I will appreciate any answer, hint, or reference to a research paper.
Best Answer
If the Boolean algebra $B$ is complete, then I claim that there exists generalized limits. I am going to generalize this answer from limits indexed by $\omega$ to a limit of a net indexed by an arbitrary directed set.
Let $B$ be a complete Boolean algebra. Suppose that $D$ is a directed set. Then let $I$ be the ideal on $B^{D}$ consisting of all $(b_{d})_{d\in D}$ where there exists some $e\in D$ where $b_{d}=0$ for all $d\geq e.$
Proposition: Suppose that $\varphi:B^{D}\rightarrow B$ is a Boolean algebra homomorphism. Then the following are equivalent:
$$\varphi((b_{d})_{d\in D})\leq\bigwedge_{d\in D}\bigvee_{e\geq d}b_{e}$$ for each tuple $(b_{d})_{d\in D}\in B^{D}$.
$$\bigvee_{d\in D}\bigwedge_{e\geq d}b_{e}\leq\varphi((b_{d})_{d\in D})$$ for each tuple $(b_{d})_{d\in D}\in B^{D}$.
$$\varphi(x)=0$$ whenever $x\in I$, and $\varphi((b)_{d\in D})=b$.
There is a Boolean algebra homomorphism $f:B^{D}/I\rightarrow B$ such that $f((b)_{d\in D}+I)=b$ for all $b\in B$ and where if $\pi_{I}:B^{D}\rightarrow B^{D}/I$ is the quotient mapping, then $\varphi=f\pi_{I}.$
Proof outline: The equivalence between 1 and 2 follows by taking complementation. The equivalence between 3 and 4 follows from the first isomorphism theorem applied to Boolean algebras.
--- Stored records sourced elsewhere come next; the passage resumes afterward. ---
First-principles data

o-lithium manganese(III) oxide, biaxially strained by +1% in the (010) plane; PBEsol; average volume per atom: 9.1 Å³ per atom; vs experiment: unstrained LiMnO2 (Pmmn): volume = 9.24 Å³/atom (diffraction)
RhCo₄Ni in P3m1, ε_[11̄00] = +0.75%, uniaxial; PBEsol; average volume per atom: 11.1 Å³ per atom
Co₅Ag₂Cu in P3m1; PBEsol; density of states within about 0.2 eV of the Fermi energy: 0.831 states/eV per atom; spin polarization near the Fermi level: -60.28 %; maximum local spin moment: 1.654 μ_B
Al₃P₃N₈ in P6̄; r2SCAN; calculated smallest valence-to-conduction band gap at the same k-point: 0.808 eV
spinel nickel cobalt sulfide; r2SCAN; density of states within about 0.4 eV of the Fermi energy: 0.488 states/eV per atom
SrAl₂ZrO₆ in Imm2; PBE; average volume per atom: 10.6 Å³ per atom
BaCd₂P₂ in P3̄m1; PBE; average volume per atom: 26.1 Å³ per atom
InGaAsSb in R3m, biaxially strained by -1% in the (0001) plane; PBE+D3(BJ); density of states within about 0.2 eV of the Fermi energy: 0.098 states/eV per atom
CaPbSn₂O₆ in Amm2, at a pressure of 4 GPa; PBE; longest Pb bond length in the first coordination shell: 2.686 Å; ΔV/V_0: -2.998 %
silicon dioxide in I4₁/amd, +4.5% biaxial (100) strain at constant perpendicular cell length; SevenNet-0 (machine-learned potential); ΔE vs. the undeformed cell: 45.04 meV per atom; direction-averaged in-plane stress σ_ip (positive for tension): 17.50 GPa
AlP2N3 in Fmm2; optB88-vdW; ΔH_f: 0.08 eV/atom
ilmenite-type ZnTiO3 in R-3, +2.4% biaxial strain in the (11-20) plane; PBEsol; average volume per atom: 10.5 Å³ per atom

$(1\wedge 2)\rightarrow 3$. If $(b_{d})_{d\in D}\in I$, then there is some $d\in D$ where $b_{e}=0$ for $e\geq d$. Therefore, $$\varphi((b_{d})_{d\in D})\leq\bigvee_{e\geq d}b_{e}=0.$$ Furthermore, we have $$\varphi((b)_{d\in D})\leq\bigwedge_{d\in D}\bigvee_{e\geq d}b=b\leq\bigvee_{d\in D}\bigwedge_{e\geq d}b\leq\varphi((b)_{d\in D}),$$ so $\varphi((b)_{d\in D})=b.$
$(3\wedge 4)\rightarrow 1.$ Let $\varphi,\pi_{I},f$ be the mappings stated in the proposition where $\varphi=f\pi_{I}$.
Let $(b_{d})_{d\in D}\in B^{D}$, and suppose that $d_{0}\in D$. Let $b=\bigvee_{e\geq d_{0}}b_{e}$. Then
$\pi_{I}(b_{d})_{d\in D}\leq\pi_{I}((b)_{d\in D})$. Therefore, $$\varphi(b_{d})_{d\in D}=f\pi_{I}(b_{d})_{d\in D}\leq f\pi_{I}((b)_{d\in D}) =\varphi((b)_{d\in D})=b=\bigvee_{e\geq d_{0}}b_{e}.$$
We conclude that $$\varphi(b_{d})_{d\in D}\leq\bigwedge_{d_{0}\in D}\bigvee_{e\geq d_{0}}b_{e}.$$
Q.E.D
The mappings $f:B^{D}/I\rightarrow B$ such that $f((b)_{d\in D}+I)=b$ for all $b\in B$ can be obtained using Sikorski's extension theorem, so just let $\varphi=f\pi_{I}$ to obtain your generalized limits.